Abstract

We examine the Fisher hypothesis with weekly equity returns and latently obtained simulated expected weekly inflation rates for five sectors in USA, Japan, UK, Canada and South Africa between Jan. 1975 and May 2009 and for several sub-periods, including that for the global financial crisis. Three main interdependent innovations define this paper. First, market efficiency, combined with noisy rational expectations equilibrium, posits an insignificant relation in data with a frequency that matches the frequency of the inflation announcements. Our evidence from estimations with monthly data supports this prediction. Second, new ideas, based on the option role of levered equity, indicate a dynamic, non-linear, and not one-for-one Fisher relation for equity returns and expected inflation rates.
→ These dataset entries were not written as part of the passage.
base-10 logarithm of the per-bond Eyring rate in s⁻¹ at 80 °C and an etchant concentration of 1 mol L⁻¹: 1.3

breaking of the Si-N bond of the SiN_x model cluster Si(NH2)2(OH)-NHSiH3 by the HF/H3O⁺ pair in water, 3 more waters included explicitly, 1 mol dm⁻³ etchant with its components already associated, proceeds associatively
functional: LC-ωPBE-D3(BJ)/SMD//B3LYP-D4
remark: this method missed its lab check; the change with temperature is unreliable; probably overstates the barrier, as another protonated group would leave first; ωB97M-V's Si-N barriers are far below those from measured etch rates
log10(k_Eyring/s⁻¹) per bond at 80 °C with 1 mol/L pre-associated etchant: 8.4

SiF3–CH3 + HF (aqueous Si–C cleavage, low-k organosilicate cluster model), 1 further explicit water, etchant at 1 mol/L, associative path
functional: DLPNO-CCSD(T)/CBS//B3LYP-D4 plus ωB97M-V/SMD solvation
remark: this method missed its lab check; the change with temperature is unreliable
base-10 logarithm of the per-bond Eyring rate in s⁻¹ at 80 °C and an etchant concentration of 1 mol L⁻¹: -11.7

aqueous oxidation of the Ge-Ge bond of GeH2(GeH3)-GeH3 (a cluster model of germanium) by H2O2 with HCl, extra explicit H2O: 3, etchant: 1 M and preassociated, oxidation: single-step
functional: LC-ωPBE-D3(BJ)/SMD//B3LYP-D4
remark: this method missed its lab check; the change with temperature is unreliable; ωB97M-V's barriers for Ge and SiGe are far above those from measured etch rates
log10(k_Eyring/s⁻¹) per bond at 80 °C with 1 mol/L pre-associated etchant: -15.5

Si–N bond cleavage in SiH3–NHSiH3 (cluster model of H-rich nitride or polysilazane) by HF in aqueous solution, 3 extra explicit H2O, [etchant] = 1 M, associative pathway
functional: ωB97M-V/C-PCM//B3LYP-D4
remark: this method missed its lab check; the change with temperature is unreliable; ωB97M-V's Si-N barriers are far below those from measured etch rates
base-10 logarithm of the per-bond Eyring rate in s⁻¹ at 80 °C and an etchant concentration of 1 mol L⁻¹: 1.9

aqueous Hf(OH)3-OHf(OH)3 + NH3 reaction (Hf–O cleavage, HfO2 cluster model), pathway with the entering group first bound to the metal, at 1 M etchant with 3 more explicit waters
functional: ωB97M-V/C-PCM//B3LYP-D4
remark: this method missed its lab check; the change with temperature is unreliable; the metal has fewer neighbors than in many solids, so may react far more easily than its film; the metal may hold too few waters; ωB97M-V's barriers on metals are below measured ones; forms with a further bridge, which can be much lower, were left out
base-10 logarithm of the per-bond Eyring rate in s⁻¹ at 80 °C and an etchant concentration of 1 mol L⁻¹: 1.0

Si-H bond oxidation by H2O2 in aqueous solution (Si cluster model Si(SiH3)2F-H), extra explicit H2O: 3, etchant: 1 mol/L, reaction type: multistep oxidation
functional: DLPNO-CCSD(T)/CBS//B3LYP-D4 plus ωB97M-V/SMD solvation
remark: this method missed its lab check; the change with temperature is unreliable
base-10 logarithm of the per-bond Eyring rate in s⁻¹ at 80 °C and an etchant concentration of 1 mol L⁻¹: -5.0

HF2⁻-induced Si–Si cleavage of Si(OH)3-SiH3 in water (cluster model for Si), 1 further explicit water, etchant at 1 mol/L, associative path
functional: LC-ωPBE-D3(BJ)/SMD//B3LYP-D4
remark: this method missed its lab check; the change with temperature is unreliable; with so few waters the separated reactants lie too high, so the etchant seems too reactive
base-10 logarithm of the per-bond Eyring rate in s⁻¹ at 80 °C and an etchant concentration of 1 mol L⁻¹: 0.6

aqueous Ge–N bond cleavage by H2O2 (O–O bond intact) in the Ge(OH)3-NHGe(OH)3 cluster model of an oxidized germanium nitride surface, 3 extra explicit H2O, [etchant] = 1 M, associative pathway
functional: r2SCAN-D4/SMD//B3LYP-D4
remark: this method missed its lab check; the change with temperature is unreliable
base-10 logarithm of the per-bond Eyring rate in s⁻¹ at 80 °C and an etchant concentration of 1 mol L⁻¹: 6.0

hydrolytic breaking of the Si-Si bond by aqueous acid (H3O⁺) in silicon modeled as the cluster Si(SiH3)F2-SiH3, 3 extra explicit H2O, [etchant] = 1 M, direct route, no adduct
functional: DLPNO-CCSD(T)/CBS//B3LYP-D4 plus ωB97M-V/SMD solvation
remark: this method missed its lab check; the change with temperature is unreliable; probably too high, as the hydronium must stay beside the bond
base-10 logarithm of the per-bond Eyring rate in s⁻¹ at 80 °C and an etchant concentration of 1 mol L⁻¹: -13.1
base-10 logarithm of the per-bond Eyring rate in s⁻¹ at 160 °C and an etchant concentration of 1 mol L⁻¹: -10.1

HF2⁻ attack on SiH(SiH3)2-H (a cluster representing silicon) with Si–H cleavage in water, 3 extra explicit H2O, [etchant] = 1 M, associative pathway
functional: ωB97M-V/C-PCM//B3LYP-D4
remark: this method missed its lab check; the change with temperature is unreliable
base-10 logarithm of the per-bond Eyring rate in s⁻¹ at 80 °C and an etchant concentration of 1 mol L⁻¹: -0.4

neutral aqueous hydrolysis of GeHF2–SiH3 (a cluster mimicking SiGe) at the Ge–Si bond, neat H₂O, associative path, 3 added explicit H₂O
functional: LC-ωPBE-D3(BJ)/SMD//B3LYP-D4
remark: this method missed its lab check; the change with temperature is unreliable; ωB97M-V's barriers for Ge and SiGe are far above those from measured etch rates
log10 of the pseudo-first-order Eyring rate constant per bond in s⁻¹ at 80 °C in pure water: -13.9
log10 of the pseudo-first-order Eyring rate constant per bond in s⁻¹ at 160 °C in pure water: -10.3

aqueous-phase Si–F bond scission by water, assisted by NH3, in a Si(OSiH3)3–F cluster representing fluorinated SiO2, 3 extra explicit H2O, [etchant] = 1 M, associative pathway
functional: ωB97M-V/C-PCM//B3LYP-D4
remark: this method missed its lab check; the change with temperature is unreliable
base-10 logarithm of the per-bond Eyring rate in s⁻¹ at 80 °C and an etchant concentration of 1 mol L⁻¹: 3.4

the aqueous cleavage of the In-O bond of In(OH)2(H2O)-OIn(OH)2(H2O) (a cluster model of In2O3) by water (helped by NH3), 3 further explicit waters, etchant at 1 mol/L, hydrolysis
functional: LC-ωPBE-D3(BJ)/SMD//B3LYP-D4
remark: this method missed its lab check; the change with temperature is unreliable; the metal has fewer neighbors than in many solids, so may react far more easily than its film; the metal may hold too few waters; ωB97M-V's barriers on metals are below measured ones; forms with a further bridge, which can be much lower, were left out
base-10 logarithm of the per-bond Eyring rate in s⁻¹ at 80 °C and an etchant concentration of 1 mol L⁻¹: 7.4

Si–O bond cleavage in Si(OSiH3)(OH)2-OH (a cluster model of SiO2) by F⁻ in aqueous solution, 3 extra explicit H2O, [etchant] = 1 M, associative pathway
functional: LC-ωPBE-D3(BJ)/SMD//B3LYP-D4
remark: this method missed its lab check; the change with temperature is unreliable
base-10 logarithm of the per-bond Eyring rate in s⁻¹ at 80 °C and an etchant concentration of 1 mol L⁻¹: -2.0

combined attack of HF and H3O⁺ in aqueous solution that cleaves the Si–N bond at a SiH-NH vertex of the Si4(NH)6 cage (silicon nitride cluster model, H on the other vertices), 3 more waters included explicitly, 1 mol dm⁻³ etchant with its components already associated, proceeds associatively
functional: PBE0-D3(BJ)/SMD//B3LYP-D4
remark: this method missed its lab check; in ωB97M-V/SMD the path only runs downhill; the change with temperature is unreliable; ωB97M-V's Si-N barriers are far below those from measured etch rates
log10(k_Eyring/s⁻¹) per bond at 80 °C with 1 mol/L pre-associated etchant: 12.7

aqueous cleavage of the Al-O bond of Al(OH)2(H2O)-OSi(OH)3 (a cluster model of a silicate of Al) by oxalic acid, pathway with the entering group first bound to the metal, at 1 M etchant with 3 more explicit waters
functional: ωB97M-V/C-PCM//B3LYP-D4
remark: this method missed its lab check; the change with temperature is unreliable; the metal has fewer neighbors than in many solids, so may react far more easily than its film; the metal may hold too few waters; ωB97M-V's barriers on metals are below measured ones; forms with a further bridge, which can be much lower, were left out
base-10 logarithm of the per-bond Eyring rate in s⁻¹ at 80 °C and an etchant concentration of 1 mol L⁻¹: 3.1

the aqueous cleavage of the Si-O bond of SiH(SiH3)2-OH (a cluster model of silicon) by HF2⁻, 3 further explicit waters, etchant at 1 mol/L, associative path
functional: DLPNO-CCSD(T)/CBS//B3LYP-D4 plus ωB97M-V/SMD solvation
remark: this method missed its lab check; the change with temperature is unreliable
base-10 logarithm of the per-bond Eyring rate in s⁻¹ at 80 °C and an etchant concentration of 1 mol L⁻¹: 1.8

aqueous cleavage of the Sn-O bond of Sn(OH)3-OZn(OH)(H2O)2 (a cluster model of an oxide of In, Ga, Zn or Sn, such as IGZO or ITO) by HF, pathway with the entering group first bound to the metal, at 1 M etchant with 3 more explicit waters
functional: LC-ωPBE-D3(BJ)/SMD//B3LYP-D4
remark: this method missed its lab check; the change with temperature is unreliable; the metal has fewer neighbors than in many solids, so may react far more easily than its film; the metal may hold too few waters; ωB97M-V's barriers on metals are below measured ones; forms with a further bridge, which can be much lower, were left out
base-10 logarithm of the per-bond Eyring rate in s⁻¹ at 80 °C and an etchant concentration of 1 mol L⁻¹: 4.5

the aqueous oxidation of the Ge-Ge bond of GeH2(OH)-GeH3 (a cluster model of germanium) by HO2⁻, 3 further explicit waters, etchant at 1 mol/L, one-step oxidation
functional: r2SCAN-D4/SMD//B3LYP-D4
remark: this method missed its lab check; the change with temperature is unreliable; ωB97M-V's barriers for Ge and SiGe are far above those from measured etch rates
base-10 logarithm of the per-bond Eyring rate in s⁻¹ at 80 °C and an etchant concentration of 1 mol L⁻¹: 5.5

aqueous cleavage of the Sb-O bond of Sb(OH)2-OSb(OH)2 (a cluster model of the native oxide of a III-V compound of Sb) by HF2⁻, 3 extra explicit H2O, [etchant] = 1 M, associative pathway
functional: PBE0-D3(BJ)/SMD//B3LYP-D4
remark: this method missed its lab check; the change with temperature is unreliable
base-10 logarithm of the per-bond Eyring rate in s⁻¹ at 80 °C and an etchant concentration of 1 mol L⁻¹: 6.9

the aqueous cleavage of the B-N bond of B(OH)2-NHSiH3 (a cluster model of SiBN) by H3PO4, 3 further explicit waters, etchant at 1 mol/L, associative path
functional: r2SCAN-D4/SMD//B3LYP-D4
remark: this method missed its lab check; the change with temperature is unreliable
base-10 logarithm of the per-bond Eyring rate in s⁻¹ at 80 °C and an etchant concentration of 1 mol L⁻¹: 4.4
base-10 logarithm of the per-bond Eyring rate in s⁻¹ at 160 °C and an etchant concentration of 1 mol L⁻¹: 4.2

aqueous GeH(GeH3)2–H + H2O reaction (Ge–H cleavage, germanium cluster model), model with 3 extra explicit waters, reacting directly in pure water without forming an adduct
functional: LC-ωPBE-D3(BJ)/SMD//B3LYP-D4
remark: this method missed its lab check; the change with temperature is unreliable; ωB97M-V's barriers for Ge and SiGe are far above those from measured etch rates
log10 of the pseudo-first-order Eyring rate constant per bond in s⁻¹ at 80 °C in pure water: -16.6
log10 of the pseudo-first-order Eyring rate constant per bond in s⁻¹ at 160 °C in pure water: -12.7

Si–N bond cleavage in Si(CH3)(NH2)2-NHSiH3 (a cluster model of SiCN) by F⁻ in aqueous solution, 3 extra explicit H2O, [etchant] = 1 M, associative pathway
functional: PBE0-D3(BJ)/SMD//B3LYP-D4
remark: this method missed its lab check; the change with temperature is unreliable; ωB97M-V's Si-N barriers are far below those from measured etch rates
base-10 logarithm of the per-bond Eyring rate in s⁻¹ at 80 °C and an etchant concentration of 1 mol L⁻¹: -1.5

HF-mediated splitting of the In–O bond in the In(OH)2(H2O)-OSi(OH)3 cluster model of indium silicate in aqueous media, pathway with the entering group first bound to the metal, at 1 M etchant with 3 more explicit waters
functional: LC-ωPBE-D3(BJ)/SMD//B3LYP-D4
remark: this method missed its lab check; the change with temperature is unreliable; the metal has fewer neighbors than in many solids, so may react far more easily than its film; the metal may hold too few waters; ωB97M-V's barriers on metals are below measured ones; forms with a further bridge, which can be much lower, were left out
base-10 logarithm of the per-bond Eyring rate in s⁻¹ at 80 °C and an etchant concentration of 1 mol L⁻¹: 7.6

In particular, this interpretation emphasizes for the first time the effect of the changes in the aggregate amount of outstanding corporate debt on the Fisher hypothesis and also exposes the economic forces, other than the alluded market efficiency, that lead to insignificance. Third, a novel simulation-based approach with weekly data, when the inflation announcements occur monthly, examines empirically these option-theoretic arguments. We (i) introduce the Brownian Bridge to construct a reliable and simulated path of weekly inflation rates, (ii) extract its expected / unexpected inflation rate paths via the Kalman filter, and (iii) perform an estimation. This procedure is repeated 10,000 for each sector, country, and (sub-) sample period, leading to more than 1,250,000 estimations and rich distributions for the estimates. Our work stays clear of the concern for the power of the test, which is inherent in the long-horizon data of previous literature. Further, this approach captures the rich information in short-horizon return data. We find evidence in support of the option-theoretic arguments and offer an explanation for the dynamic changes in the signs and magnitudes of the coefficient estimates over time.